Perhaps the dumbest thing about this is that they've already told the origin story of Snake Eyes (and his nemesis Storm Shadow as well). They even put in a "twist" where it was really Zartan who killed Hard Master.
It doesn't really need retelling.
When GI:Joe was a thing, the toys (action figures) were a stand-in for the fact that the cartoon was only on on Saturdays (or maybe also during weekdays). In the interim, you had to use your imagination. With the action figures you could replay your favorite scenes or make up completely new ones.
Now with movies and serial productions being available any time, you can repeat-watch them as often as you want.
This leads to collectors being the only people who are still highly interested in action figures. (Somebody could do a movie about that... oh wait... Pixar did.)

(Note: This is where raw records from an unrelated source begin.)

Computed values

With HSE06, we obtain for RaErAuSe3 (space group Cmcm) (remark: 4f levels left out) a computed least direct gap of 2.07 eV.

With HSE06, we obtain for Ag4Bi2O5 (space group Pnna) a computed least direct gap of 2.91 eV.

With HSE06, we obtain for LiSr2O2Cl (space group No. 166) a computed least direct gap of 4.93 eV and a computed band gap with spin-orbit coupling of 4.46 eV.

With HSE06, we obtain for β-white phosphorus a computed least direct gap of 3.80 eV. In the lab, it shows a band gap of 1.9 eV (fibrous red phosphorus).

With HSE06, we obtain for HgZn2S3 (space group No. 9) a computed least direct gap of 2.16 eV and a computed band gap with spin-orbit coupling of 2.14 eV.

With HSE06, we obtain for MgCd2ZnO4 (space group No. 74) a computed least direct gap of 1.96 eV.

Calculations on cubic GeTe (space group Fm-3m) with HSEsol yield a computed least direct gap of 0.33 eV, a density of 6.49 g/cm³ and an energy above competing phases of 30 meV/atom. As measured, it has a density of 6.19 g/cm³ (β, cubic).

Calculations on K2SiP2 (space group Ibam) with r2SCAN+rVV10 yield a computed least direct gap of 2.01 eV.

With HSE06, we obtain for CaCdSeS (space group No. 156) a computed least direct gap of 1.68 eV and a computed band gap with spin-orbit coupling of 1.65 eV.

With HSE06, we obtain for Na2MgSnTe4 (space group No. 121) a computed least direct gap of 1.34 eV and a computed band gap with spin-orbit coupling of 1.16 eV.

With r2SCANh, we obtain for Sr2VN3 (space group No. 15) a computed least direct gap of 2.52 eV, a computed band gap with spin-orbit coupling of 2.52 eV, a density of 4.65 g/cm³ and an energy above competing phases of -206 meV/atom.

With HSE06, we obtain for strontium orthogermanate (space group No. 33) a computed least direct gap of 5.47 eV and a computed band gap with spin-orbit coupling of 5.47 eV.

Calculations on yttrium hexacyanocobaltate (space group No. 194) with HSE06 yield a computed least direct gap of 6.25 eV.

Calculations on CaSb2F12 (space group No. 2) with HSE06+D3 yield a computed least direct gap of 7.63 eV, a computed band gap with spin-orbit coupling of 7.63 eV, a density of 3.77 g/cm³ and an energy above competing phases of -84 meV/atom.

With HSE06, we obtain for cadmium tetraphosphide (space group No. 14) a computed least direct gap of 1.21 eV. As measured, it has a band gap of 1.15 eV (monoclinic, polycrystal, thermal gap from electrical measurements, resistivity and Hall constant).

With HSE06, we obtain for BaNb2O6 (space group Pbam) a computed least direct gap of 4.63 eV and a computed band gap with spin-orbit coupling of 4.08 eV. In experiments on BaNb2O6 (C2221), the band gap is 3.84 eV (powder, diffuse reflectance) and the band gap is 3.77 eV (powder, diffuse reflectance).

Calculations on InGaTe3 (space group Cc) with HSE06 yield a computed least direct gap of 1.43 eV and a computed band gap with spin-orbit coupling of 1.17 eV.

With HSE06, we obtain for stannite Cu2HgGeS4 (space group No. 121) a computed least direct gap of 1.18 eV, a computed band gap with spin-orbit coupling of 1.17 eV, a density of 5.44 g/cm³ and an energy above competing phases of -21 meV/atom. In experiments on it, the density is 5.5339 g/cm³ (low-temperature tetragonal, calculated from X-ray cell). In experiments on Cu2HgGeS4 (high-temperature orthorhombic, Pmn21), the band gap is 1.6 eV.

Calculations on Sr2CaZr3O9 (space group P4/mmm) with HSE06 yield a computed least direct gap of 5.30 eV and a computed band gap with spin-orbit coupling of 4.86 eV.

With HSE06, we obtain for LaBiOS2 (space group P4/nmm) a computed least direct gap of 1.24 eV and a computed band gap with spin-orbit coupling of 0.67 eV. Experiment gives it a band gap of 1.0 eV (tetragonal layered, CeOBiS2 type, powder, diffuse reflectance).

Calculations on Ba6Fe8S15 (space group No. 87) with HSE06 yield a computed least direct gap of 1.18 eV.

Calculations on cesium heptafluorotungstate(VI) (space group No. 205) with r2SCAN yield a computed least direct gap of 4.98 eV.

With HSE06, we obtain for PbTiTeO6 (space group P312) a computed least direct gap of 2.79 eV.

With HSE06, we obtain for Zn3AlAsS3 (space group R3m) a computed least direct gap of 2.18 eV and a computed band gap with spin-orbit coupling of 2.08 eV.

With HSE06, we obtain for TiTaSbO6 (space group P-1) a computed least direct gap of 3.75 eV, a computed band gap with spin-orbit coupling of 3.66 eV, a density of 6.72 g/cm³ and an energy above competing phases of 18 meV/atom.

With HSE06, we obtain for BiAl7Ge8O28 (space group P1) a computed least direct gap of 5.43 eV, a computed band gap with spin-orbit coupling of 5.08 eV, a density of 4.59 g/cm³ and an energy above competing phases of 47 meV/atom.

With HSE06, we obtain for Sr5Ta4O15 (space group P-3m1) a computed least direct gap of 4.51 eV and a computed band gap with spin-orbit coupling of 4.39 eV. When it is measured, the band gap is 4.75 eV (hexagonal, powder).

Calculations on K2ZnS2 (space group No. 72) with HSE06 yield a computed least direct gap of 3.82 eV. In experiments on it, the optical gap is 3.9 eV (powder, diffuse reflectance).

With HSE06, we obtain for Al2GeTe (space group P-4m2) a computed least direct gap of 1.80 eV and a computed band gap with spin-orbit coupling of 0.86 eV.

Calculations on Mg2Al2O5 (space group No. 46) with HSE06 yield a computed least direct gap of 5.03 eV.

Calculations on calcite-type FeBO3 (space group R-3c) with r2SCANh yield a computed least direct gap of 3.13 eV, a density of 4.28 g/cm³ and an energy above competing phases of -10 meV/atom. In experiments on FeBO3 (R-3c), the density is 4.28 g/cm³ (trigonal, 298 K, X-ray density).

With HSE06, we obtain for Cs2CaTe2 (space group Ibam) a computed least direct gap of 3.25 eV, a computed band gap with spin-orbit coupling of 2.85 eV, a density of 3.66 g/cm³ and an energy above competing phases of 28 meV/atom.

G.I. Joe cartoon is like a manque version of Action Man. But I went to the cinema with my friend who has not watched the cartoon and he liked the film.
The execs at the studio and at Hasbro are the ones who asked for this movie. The studio is desperate to get the "GI Joe" film franchise into viability, and they're already in a decent hole after the first two movies that were put out. The Box Office success of Magic Mike likely doomed any hope of the 2nd movie making real progress, since it led to a re-write in which Channing Tatum's character had to be salvaged in a concept that was supposed to be a total shaking of the etch-a-sketch and re-start to make distance from the stink of the first GI Joe movie.
I'm sure Hasbro would love to get to sell some toys as well, but so far the Hollywood side isn't helping much.